Post-secondary students in B.C. face dire debt situation, says NDP critic

NANAIMO – Advance education critic says grants are a better way to help post-secondary students

While forgiving debt is a way to help B.C. post-secondary students dig out of the financial hole, grants are a better alternative, said B.C.’s advance education critic.

David Eby, a B.C. NDP MLA who was at Vancouver Island University recently to discuss the state of college and university education in the province, said it would cost $32 million a year for the province to eliminate interest on student debt.

“I think its a far better program to put in place student grants at the front end, where students then don’t have to borrow the money in the first place and something that’s totally doable,” said Eby. “It was in our election platform … the province could do it tomorrow if it chose to and those grants would help reduce the burden on students when they graduate with student debt.”

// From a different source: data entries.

Computed values

| compound | symmetry | case | method | remark | net magnetization [μB/atom] | observed |
|---|---|---|---|---|---|---|
| NaY2FeO6 | R-3 | ε_[0001] = -1.5%, uniaxial | LDA | - | 0.30 | - |
| VFeP2S6 | C2 | - | LDA | - | 0.10 | - |
| Mg2Mn5GeC2 | P4/mbm | - | PBE | - | 0.85 | - |
| KV2InF10 | Pmma | - | PBE+U | - | 0.00 | - |
| CdNiO2 | P3m1 | same cell size and shape as CdZnO2 | PBE | - | 0.51 | - |
| Sr2LaRuO6 | R-3 | +3% (11-20) biaxial strain | LAK | - | 0.30 | - |
| Ni | Fm-3m | - | r2SCAN | - | 0.76 | saturation moment per atom = 0.6 μB (bulk value) |
| LaGdV2O6 | P4/mmm | - | HSEsol | not the ground state; doubtful | 1.10 | - |
| LiCrTiO4 | Imma | - | PBEsol | - | 0.00 | - |
| L12 Ni3Fe | - | - | PBE | - | 1.18 | saturation moment per atom = 1.22 μB (single crystal, 300 K, atomically ordered, volume magnetization) |
| MnIrSi | Pnma | same cell size and shape as MnCoSi | PBEsol | - | 0.74 | - |
| Pb4Mn4PAs3 | Pmm2 | same cell size and shape as Na4Mn4PAs3 | PBEsol | - | 0.03 | - |
| ThCo3 | R-3m | +0.5% (0001) biaxial strain | optB88-vdW | - | 0.10 | - |
| SrLa3VO8 | Cmcm | - | PBE+U | - | 0.00 | - |
| Nb2Ni3Ag | R-3m | - | MS2 | - | 0.55 | - |
| NaFeO2 | C2/m | ε_[001] = -1%, uniaxial | PBEsol | - | 0.00 | unstrained NaFeO2 (R-3m): saturation moment per atom = 1.25 μB (in a saturating field, pulsed-field magnetization to 25 T) |
| Fe4Co2PtNi | C2/m | -1% biaxial strain in the (001) plane | PBE | - | 1.84 | - |
| Mn3PtNi8 | P4/mmm | +2.4% biaxial strain in the (001) plane | PBE | - | 1.24 | - |
| SrEuMg4Sb4 | P2/m | - | PBEsol+U | - | 0.70 | - |
| KMgNiO6I | P312 | +1.2% biaxial strain in the (0001) plane | PBEsol | - | 0.20 | - |
| LaNdH6 | R-3m | -2% uniaxial strain along [11-20] | PBE | - | 0.39 | - |
| MnFe2Ga | I4/mmm | +2.25% (001) biaxial strain | WC | - | 0.00 | - |
| LaAgCoGe2 | I-4m2 | same cell size and shape as LaCuCoGe2 | PBEsol | - | 0.23 | - |
| 2H-BaMnO3 | P63/mmc | magnetic moments reversed on every other (0001) plane | WC | - | 0.00 | - |
| Ba2ZrRuO6 | P4/mmm | - | PBEsol | not the ground state; doubtful | 0.07 | - |
| Mo4GaTe8 | F-43m | +2% (001) biaxial strain | PBE | - | 0.07 | - |
| Au2CoAl | P3m1 | at a pressure of 2.5 GPa | PBEsol | - | 0.27 | - |
| CsVF5 | Pmc21 | - | r2SCAN | - | 0.00 | - |
| Co2Cu | I4/mcm | - | LDA | - | 1.06 | - |
| EuPdTl | Pnma | - | PBE+U | - | 2.37 | - |
| MoFe | P4/mmm | - | LDA | - | 0.88 | - |
| rutile FeF2 | P42/mnm | +2% (001) biaxial strain | rSCAN | - | 0.00 | FeF2 (amorphous): saturation moment per atom = 1.3 μB (film, approximate; saturated at high field, below 21 K, magnetization) |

Eby said it is becoming increasingly difficult for students to pursue education after high school, citing statistics that point to the average B.C. student debt at graduation totalling close to $35,000, as opposed to the $29,400 in the U.S. There is a dire situation facing students, he said.

“The crisis that we’re facing is you can’t even borrow enough money to go to school anymore,” Eby told the News Bulletin. “Tuition and living expenses are so high that we’re shutting out a whole cohort of people from education and this is at a time when employers are telling people, telling government, that they can’t find the skills they need amongst the domestic population here and they need to bring in temporary foreign workers.

“We hire double the national average of temporary, foreign workers while young people are out of work and out of school in record numbers.”

He said school should be accessible to people of all income backgrounds. Students should not have to put their education on private lines of credit or credit cards and should have the support to finish a four-year program in four years.

“If that happens then we will be competitive with other provinces and we’ll be competitive internationally because we have the best schools in the world, in my opinion, and so I really hope the government takes this seriously, investing in the next generation’s labour force here in British Columbia because that’s not happening the way it should be right now,” he said.